[ Reviewed by: Calyst ] - [ Date: Sunday, 9th December, 2001 ]

 

Brumal Quest marks Kona's 15th in his long line-up of SP maps for Quake 1 and 2, but this one separates itself from the rest of the pack with its theme - snowy medieval. An intriguing style indeed, and it works great, but it would've gone better with darker ambient lighting.

 

Layout is reminiscent of Satyr - routing begins at the outermost rim, flowing inwards, crisscrossing at points, but generally upwards to teleport to the second map. The second map is a one-two punch - enter a fortress, then exit and leave (entry and exit both meet with opposition as expected). Architecture is excellent, and complex at that - lots of attention to detail. The proof is in the wall and floor-ceiling designs sprinkled around, as well as in the varied textures. Surprisingly consistent with each other considering how many there are, so layers don't appear odd as they might in other styles. Mostly wood and stone variants that at first seem to provide a completely new style, but on closer examination is somewhat medieval.

 

Variation continues in the gameplay, which likes to have the upper edge - many enemies spawn in after a button push or after key targets are eliminated.
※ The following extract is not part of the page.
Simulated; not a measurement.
{"formula": "K2ZrTeO6", "space_group": "Fm-3m", "property": "spin–orbit splittings at the band edges", "method": {"name": "r²SCAN with spin–orbit coupling", "program": "dft", "known_error": "In our tests on 11 semiconductors with no atom heavier than tellurium, r²SCAN's split-off energies were typically 5% under the measured ones (in Carrier and Wei, arXiv:cond-mat/0403409), while its gaps are usually too narrow, and its spin splittings have had only one test against measurement (Sakano et al., arXiv:1205.3005)."}, "notes": ["The bands, and so the gap, were made self-consistent with spin–orbit coupling, with no atom moved.", "The crystal has an inversion, which with time reversal keeps every level twofold, so no band's spins are split.", "The remaining notes are on the crystal's structure and ground state.", "The gap in r²SCAN is typically 20 to 30% too narrow, by our tests."], "structure": {"cell": {"a": 8.041}, "sites": [["K", "8c", 0.25, 0.25, 0.25], ["Zr", "4a", 0, 0, 0], ["Te", "4b", 0.5, 0.5, 0.5], ["O", "24e", 0.2603, 0, 0]], "relaxed_in": "r²SCAN", "starting_structure": "a calculated one from the Open Quantum Materials Database"}, "values": {"r²SCAN_gap_without_the_coupling_eV": 3.06, "r²SCAN_gap_with_the_coupling_eV": 3.06, "valence_top_at": "Γ", "conduction_bottom_at": "X", "valence_split_off_energy_eV": 0.019, "valence_spin_splitting_meV": 0, "valence_spin_splitting_coefficient_α_eV_Å": 0, "conduction_spin_splitting_meV": 0, "conduction_spin_splitting_coefficient_α_eV_Å": 0}, "ground_state": {"method": "r²SCAN", "program": "dft", "energy_above_hull_meV_per_atom": 0, "magnetic_order": "none"}, "notes_on_the_results": {"notes": ["Without the coupling, the valence edge at Γ is a threefold level. With it, the edge there is fourfold, counting spins, and a twofold level lies 19 meV lower, which is the split-off energy.", "Without the coupling, the conduction edge isn't a threefold level that lies clear of the other bands, so it gets no split-off energy."]}, "run_times": {"this_property": ["r²SCAN+SOC single point with band energies (10 atoms, 4×4×4 k-mesh, with a search for the band edges over many further k-points): 6 s on 16 vCPUs (Intel Xeon)."]}}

[-6.16, -4.8, 34.31], [-7.07, -2.3, 34.17], [-8.78, -4.31, 34.26], [-12.64, -7.12, 45.28], [-11.78, -9.66, 45.31], [-14.38, -9.16, 45.32], [-13.08, -9.41, 43.06], [-13.95, -6.81, 43.09], [-6.18, -1.32, 43.09], [-5.33, -0.25, 40.87], [-12.16, -8.4, 40.87], [-14.0, -10.43, 40.87], [-12.65, -7.12, 38.65], [-11.75, -9.62, 38.66], [-14.41, -9.2, 38.67], [-13.09, -9.41, 36.47], [-13.97, -6.84, 36.36], [-6.18, -1.32, 36.46], [-5.35, -0.27, 34.3], [-12.21, -8.39, 34.27], [-13.97, -10.47, 34.25], [-9.2, -10.18, 45.28], [-2.3, -2.02, 45.31], [-4.9, -1.52, 45.32], [-3.6, -1.78, 43.06], [-10.5, -9.87, 43.09], [-2.73, -4.38, 43.09], [-1.88, -3.3, 40.87], [-2.69, -0.76, 40.87], [-4.52, -2.79, 40.87], [-9.2, -10.17, 38.67], [-2.28, -1.99, 38.66], [-4.93, -1.56, 38.67], [-3.61, -1.78, 36.47], [-10.53, -9.89, 36.46], [-2.72, -4.38, 36.44], [-13.92, -3.3, 34.28], [-2.73, -0.76, 34.24], [-4.46, -2.77, 34.19], [-8.34, -5.59, 45.28], [-7.47, -8.13, 45.31], [-10.07, -7.63, 45.32], [-8.77, -7.89, 43.06], [-9.64, -5.29, 43.09], [-7.9, -10.49, 43.09], [-7.05, -9.42, 40.87], [-7.85, -6.87, 40.87], [-9.69, -8.9, 40.87], [-8.35, -5.6, 38.67], [-7.45, -8.1, 38.63], [-10.09, -7.68, 38.65], [-8.77, -7.89, 36.4], [-9.66, -5.3, 36.43], [-7.89, -10.49, 36.45], [-7.1, -9.37, 34.27], [-7.78, -6.74, 34.19], [-9.73, -9.03, 34.18], [-4.03, -4.07, 45.28], [-15.23, -6.61, 45.31], [-5.76, -6.1, 45.32], [-4.46, -6.36, 43.06], [-5.34, -3.76, 43.09], [-15.65, -8.96, 43.09], [-14.8, -7.89, 40.87], [-3.55, -5.35, 40.87], [-5.38, -7.37, 40.87], [-4.03, -4.07, 38.67], [-15.19, -6.57, 38.66], [-5.79, -6.15, 38.67], [-4.46, -6.36, 36.46], [-5.34, -3.76, 36.46], [-15.64, -8.92, 36.37], [-14.82, -7.89, 34.01], [-3.57, -5.3, 34.25], [-5.35, -7.36, 34.17]], "relaxed_positions_A": [[-9.04, -2.66, 6.52], [-6.03, -6.17, 8.26], [-6.03, -9.87, 8.26], [-6.03, -2.67, 8.35], [-9.05, -4.46, 10.03], [-9.05, -0.89, 10.04], [-9.05, -8.02, 9.85], [-12.06, -2.68, 11.81], [-12.06, -8.02, 11.69], [-9.05, -6.23, 13.5], [-9.05, -9.81, 13.5], [-9.05, -2.67, 13.5], [-12.06, -4.46, 15.24], [-12.06, -0.89, 15.24], [-12.06, -8.02, 15.24], [-9.05, -2.67, 16.98], [-9.05, -8.02, 16.98], [-6.03, -6.23, 18.72], [-6.03, -9.81, 18.72], [-6.03, -2.67, 18.72], [-9.05, -4.46, 20.46], [-9.05, -0.89, 20.46], [-9.05, -8.02, 20.46], [-12.06, -2.67, 22.2], [-12.06, -8.02, 22.2], [-9.05, -6.23, 23.94], [-9.05, -9.81, 23.94], [-9.05, -2.67, 23.94], [-12.06, -4.46, 25.68], [-12.06, -0.89, 25.68], [-12.06, -8.02, 25.68], [-9.11, -3.09, 27.45], [-9.06, -8.32, 27.62], [-6.17, -6.44, 29.15], [-16.41, -9.84, 28.07], [-6.1, -2.6, 29.02], [-8.85, -4.3, 31.2], [-8.7, -0.81, 31.25], [-8.62, -7.82, 31.92], [-11.83, -8.69, 31.41], [-3.01, -2.66, 6.52], [-12.06, -6.17, 8.26], [-12.06, -9.87, 8.26], [-12.06, -2.67, 8.35], [-3.02, -4.46, 10.03], [-3.02, -0.89, 10.04], [-15.08, -8.02, 9.85], [-6.03, -2.68, 11.81], [-6.03, -8.02, 11.69], [-15.08, -6.23, 13.5], [-15.08, -9.81, 13.5], [-3.02, -2.67, 13.5], [-6.03, -4.46, 15.24], [-6.03, -0.89, 15.24], [-6.03, -8.02, 15.24], [-3.02, -2.67, 16.98], [-15.08, -8.02, 16.98], [-12.06, -6.23, 18.72], [-12.06, -9.81, 18.72], [-12.06, -2.67, 18.72], [-3.02, -4.46, 20.46], [-3.02, -0.89, 20.46], [-15.08, -8.02, 20.46], [-6.03, -2.67, 22.2], [-6.03, -8.02, 22.2], [-15.08, -6.23, 23.94], [-15.08, -9.81, 23.94], [-3.02, -2.67, 23.94], [-6.03, -4.46, 25.68], [-6.03, -0.89, 25.68], [-6.03, -8.02, 25.68], [-2.99, -2.37, 27.5], [-14.64, -6.57, 27.65], [-12.75, -4.93, 30.97], [-12.77, -9.86, 28.53], [-11.98, -2.12, 29.07], [-4.39, -4.61, 31.33], [-2.95, -1.01, 31.1], [-15.04, -7.85, 30.86], [-17.88, -9.81, 31.18], [-11.77, -2.55, 45.46], [-10.91, -5.1, 45.49], [-13.5, -4.59, 45.5], [-12.21, -4.85, 43.23], [-13.08, -2.25, 43.26], [-11.34, -7.45, 43.26], [-10.49, -6.38, 41.04], [-11.29, -3.84, 41.04], [-13.13, -5.86, 41.05], [-11.78, -2.56, 38.88], [-10.9, -5.08, 38.82], [-13.49, -4.64, 38.79], [-12.15, -4.89, 36.52], [-13.05, -2.23, 36.69], [-11.35, -7.51, 36.56], [-10.29, -6.62, 34.41], [-11.23, -4.3, 33.88], [-12.96, -5.97, 34.28], [-4.88, -8.66, 45.46], [-10.05, -0.51, 45.49], [-6.61, -10.7, 45.5], [-11.35, -0.26, 43.23], [-6.19, -8.36, 43.26], [-10.47, -2.87, 43.26], [-9.62, -1.79, 41.04], [-16.46, -9.95, 41.04], [-12.26, -1.28, 41.05], [-4.89, -8.66, 38.8], [-10.06, -0.48, 38.8], [-0.6, -0.04, 38.83], [-11.4, -0.21, 36.55], [-6.16, -8.28, 36.55], [-10.49, -2.88, 36.72], [-10.05, -1.89, 34.51], [-16.61, -9.86, 34.3], [-12.33, -0.83, 33.96], [-7.47, -1.03, 45.46], [-6.6, -3.57, 45.49], [-9.2, -3.06, 45.5], [-7.9, -3.32, 43.23], [-8.77, -0.72, 43.26], [-7.03, -5.92, 43.26], [-6.18, -4.85, 41.04], [-6.98, -2.31, 41.04], [-8.82, -4.33, 41.05], [-7.5, -1.03, 38.84], [-6.6, -3.53, 38.84], [-9.21, -3.11, 38.83], [-7.92, -3.28, 36.59], [-8.85, -0.74, 36.55], [-6.99, -5.85, 36.57], [-6.08, -4.5, 34.47], [-7.56, -2.29, 34.03], [-8.81, -4.35, 34.42], [-12.63, -7.14, 45.46], [-11.77, -9.68, 45.49], [-14.37, -9.17, 45.5], [-13.07, -9.43, 43.23], [-13.94, -6.83, 43.26], [-6.17, -1.34, 43.26], [-5.32, -0.27, 41.04], [-12.15, -8.42, 41.04], [-13.99, -10.44, 41.05], [-12.64, -7.15, 38.8], [-11.76, -9.64, 38.82], [-14.4, -9.22, 38.82], [-13.11, -9.49, 36.59], [-13.94, -6.89, 36.5], [-6.16, -1.33, 36.69], [-5.43, -0.62, 34.44], [-12.24, -8.57, 34.38], [-14.04, -10.51, 34.32], [-9.19, -10.19, 45.46], [-2.29, -2.04, 45.49], [-4.89, -1.54, 45.5], [-3.59, -1.79, 43.23], [-10.49, -9.89, 43.26], [-2.72, -4.39, 43.26], [-1.87, -3.32, 41.04], [-2.67, -0.78, 41.04], [-4.51, -2.81, 41.05], [-9.2, -10.2, 38.82], [-2.28, -2.01, 38.82], [-4.9, -1.58, 38.83], [-3.58, -1.84, 36.58], [-10.54, -9.97, 36.57], [-2.64, -4.38, 36.57], [-13.53, -3.25, 34.5], [-2.68, -0.78, 34.4], [-3.95, -2.82, 34.03], [-8.33, -5.61, 45.46], [-7.46, -8.15, 45.49], [-10.06, -7.65, 45.5], [-8.76, -7.9, 43.23], [-9.63, -5.3, 43.26], [-7.89, -10.5, 43.26], [-7.04, -9.43, 41.04], [-7.84, -6.89, 41.04], [-9.68, -8.92, 41.05], [-8.32, -5.61, 38.82], [-7.46, -8.12, 38.78], [-10.06, -7.69, 38.78], [-8.76, -7.91, 36.49], [-9.6, -5.33, 36.58], [-7.92, -10.5, 36.58], [-7.23, -9.19, 34.43], [-7.63, -6.54, 34.14], [-9.87, -9.27, 34.22], [-4.02, -4.08, 45.46], [-15.21, -6.62, 45.49], [-5.75, -6.12, 45.5], [-4.45, -6.37, 43.23], [-5.32, -3.78, 43.26], [-15.64, -8.98, 43.26], [-14.79, -7.9, 41.04], [-3.54, -5.36, 41.04], [-5.37, -7.39, 41.05], [-3.99, -4.08, 38.84], [-15.18, -6.59, 38.82], [-5.76, -6.16, 38.81], [-4.42, -6.32, 36.58], [-5.33, -3.78, 36.71], [-15.65, -8.91, 36.5], [-14.81, -7.89, 34.09], [-3.46, -5.27, 34.36], [-5.29, -7.17, 34.25]], "largest_force_eV_per_A": 0.05}, "notes_on_the_results": {"warnings": ["K₃Sb's bare levels, and so the dipole, are those of its partly filled plane, and may be far from a real surface's. So may the line-up, where the crystals hardly bond.", "The Fermi level has reached r²SCAN's own conduction band, whose carriers hold it back, so the barriers are less sure. The edges are read just behind the relaxed atoms.", "A negative barrier's size isn't reliable, since the edges were corrected after the charge had settled, and the k-mesh misses the band's extremum. It means that there is little or no barrier, and that the other is about the gap.", "The joined cell has rearranged, moving an atom of K in K₃Sb by 2.3 Å, and another search could end elsewhere."]}, "run_times": ["structure search with the learned potential PET-MAD and D3 (206 atoms): 697 s on 16 vCPUs (AMD EPYC).", "r²SCAN+rVV10 potentials and edges of a bulk crystal in our DFT code (8 atoms): 6 s on 16 vCPUs (AMD EPYC).", "HSE06 band edges of a bulk crystal in our DFT code (8 atoms): 23 s on 16 vCPUs (Intel Xeon).", "r²SCAN+rVV10 relaxation of a slab in our DFT code, 3 runs (80 to 206 atoms): 56 to 1,972 s each on 16 vCPUs (AMD EPYC, Intel Xeon).", "r²SCAN+rVV10 single point of a slab in our DFT code (206 atoms): 1,468 s on 60 vCPUs (Intel Xeon).", "r²SCAN+rVV10 single point of a slab in our DFT code, 2 runs (80 to 126 atoms): 180 to 262 s each on 16 vCPUs (Intel Xeon)."]}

And the enemies themselves are a varied lot with their new snowy skins (one exception: shambler), plus a breed of modified "fiends" (gremlins?) without the normal rapaciousness. Unfortunately this breed doesn't seem to have any combat strengths - or if it does, it's not appropriately used. There's a bit more faulty enemy placement with a few shamblers and certain ogres, but overall combat strives for fairness. Health is quite competitive compared to the amount of fighting, but ammo tends to be more generous. Combat is definitely challenging but not quite intriguing - there's lack of progression, and no one particular fight stands out. No set-pieces except in the second map. And a rather rude closing battle - it opens you up to attack from multiple angles way too abruptly without a good aversion method.

 

The combat isn't all that compelling and the ambient lighting a bit bright for Quakey purposes (at least on idgamma/GLQuake), but Brumal Quest packs good, tough action into some highly impressive, snowy architecture. Very nice overall.